Professor Acharya looked at the crucial question of whether twenty-first century Asia will  be peaceful and prosperous or divided and dangerous? He challenged those who argue that Asia's future might resemble Europe's past (characterised by multipolar rivalry and major power war), America's past (imply Chinese regional hegemony in the style of the Monroe Doctrine), or its own past (in other words, a return to a benign tributary system).

 

Professor Acharya argued that the foundations of Asia's security order are undergoing a historic transformation from economic nationalism, security bilateralism and political authoritarianism towards economic liberalism, an emergent security multilateralism, and political change. Bipolarity has given way to an assymetric multipolarity. Thus, the emergent Asian order cannot be imagined as a Hobbesian anarchy, or a Confucian hierarchy, or a Kantian community. More likely, it is a consociational regional order marked by power-sharing, economic interconnectedness, institutional arrangements

 

Amitav Acharya is currently Visiting Professorial Fellow at Institute of Southeast Asian Studies.
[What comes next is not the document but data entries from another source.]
Machine-learning estimates for materials that may not exist (not first-principles results)

When the Zn(0001)–tugarinovite-type MoO₂(−101) interface is calculated with ML-r²SCAN+rVV10 (remark: this method failed a lab check), the work of separation (WoS) is 0.6 J/m^2. When Bi₈Cd₂TiMg₂Hf in R-3m is calculated with ML-r²SCAN+rVV10, the ΔHf is -0.1 eV/atom.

Approximate values from a learned model for real and hypothetical materials

ML-r2SCAN+rVV10 run on Cmc21 SrBi2Ta2O9(100) on P21/c La2Si2O7(001) (remark: this method failed a lab check) finished: ideal work of separation = 1.46 J/m²
ML-r2SCAN meta-GGA run on monoclinic Ca8PdPt2 in Cm, No. 8, (1 0 0) surface finished: E_vac − EF = 2.73 eV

(1 0 -1)-oriented Rb₃PTeSeS₂ surface (P2₁/c, monoclinic) by ML-DFT (r2SCAN) => surface energy γ 0.15 J/m²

A fitted model's guesses for possibly hypothetical materials.

At the ML-HSE06 level, Mn replacing Ga (Mn_Ga) in orthorhombic Ga2GeO5 in Cmcm (remark: further charges may be stable) shows a (-1/0) level relative to the valence band maximum of 3.27 eV.
According to ML-DD-RSH-CAM, Li replacing Zn (Li_Zn) in orthorhombic ZnMgLa2Te5 in Cmc2_1 (remark: further charges may be stable) has a (-1/0) level relative to the valence band maximum of 0.00 eV.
a-Sc0.6Lu0.4O1.5 on top of GaN by ML-r2SCAN with hybrid band edges (remark: a learned potential made the glass; this method failed a lab check) → CBO (insulator relative to the semiconductor) 1.63 eV
a-La0.9Tm0.1O1.5 on top of single-layer WSe2 by ML-r2SCAN with hybrid band edges (remark: a learned potential made the glass; this method failed a lab check; 4f levels left out) → CBO (insulator relative to the semiconductor) 3.09 eV
amorphous Y0.7Hf0.3O1.65 on 3C-SiC by ML-r2SCAN with hybrid band edges (remark: a learned potential made the glass; this method failed a lab check) → CBO (insulator relative to the semiconductor) 2.73 eV
a-Sn0.8B0.2O1.38N0.35 on top of InAs by ML-r2SCAN with hybrid band edges (remark: a learned potential made the glass; this method failed a lab check) → CBO (insulator relative to the semiconductor) 1.16 eV
a-AlSmO3 on top of 4H-SiC by ML-r2SCAN with hybrid band edges (remark: a learned potential made the glass; this method failed a lab check; 4f levels left out) → CBO (insulator relative to the semiconductor) 0.65 eV
a-Y0.9Al0.1O1.29N0.14 on top of Ge by ML-r2SCAN with hybrid band edges (remark: a learned potential made the glass; this method failed a lab check) → CBO (insulator relative to the semiconductor) 2.28 eV
a-B0.6Ga0.4O1.5 on top of Ga2AsP by ML-r2SCAN with hybrid band edges (remark: a learned potential made the glass; this method failed a lab check) → CBO (insulator relative to the semiconductor) 1.50 eV
a-B2Ge2O7 on top of GaN by ML-r2SCAN with hybrid band edges (remark: a learned potential made the glass; this method failed a lab check) → CBO (insulator relative to the semiconductor) 2.39 eV
a-La0.7Ga0.3O1.5 on top of 4H-SiC by ML-r2SCAN with hybrid band edges (remark: a learned potential made the glass; this method failed a lab check) → CBO (insulator relative to the semiconductor) 0.18 eV
a-MgZrO3 on top of single-layer MoS2 by ML-r2SCAN with hybrid band edges (remark: a learned potential made the glass; this method failed a lab check) → CBO (insulator relative to the semiconductor) 2.79 eV
a-Al0.6Y0.4O1.29N0.14 on top of 4H-SiC by ML-r2SCAN with hybrid band edges (remark: a learned potential made the glass; this method failed a lab check) → CBO (insulator relative to the semiconductor) 0.67 eV
a-Sc0.7Er0.3O1.5 on top of single-layer MoS2 by ML-r2SCAN with hybrid band edges (remark: a learned potential made the glass; this method failed a lab check; 4f levels left out) → CBO (insulator relative to the semiconductor) 3.11 eV
a-Zr0.7Hf0.3O1.22N0.52 on top of GaN by ML-r2SCAN with hybrid band edges (remark: a learned potential made the glass; this method failed a lab check) → CBO (insulator relative to the semiconductor) 0.71 eV
a-Ta0.6Y0.4O2.1 on top of Ge by ML-r2SCAN with hybrid band edges (remark: a learned potential made the glass; this method failed a lab check) → CBO (insulator relative to the semiconductor) 2.13 eV
a-Nd0.7B0.3O1.5 on top of 4H-SiC by ML-r2SCAN with hybrid band edges (remark: a learned potential made the glass; this method failed a lab check; 4f levels left out) → CBO (insulator relative to the semiconductor) 0.60 eV
a-Y0.6B0.4O1.5 on top of Ge by ML-r2SCAN with hybrid band edges, after melting in r2SCAN (remark: this method failed a lab check) → CBO (insulator relative to the semiconductor) 3.21 eV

He is a Professor of International Relations at American University, Washington, D.C.  He is also the founding Chair of the University’s ASEAN Studies Center, and Director of Transnational Challenges and Emerging Nations Dialogue (TRANSCEND), a Global Partnership in Research and Action on Transnational Challenges, Multilateralism, and Governance. His recent book is Whose Ideas Matter: Agency and Power in Asian Regionalism (Cornell, 2009). He articles have appeared in the four leading journals in international relations: International Organization, International Security, International Studies Quarterly, and World Politics.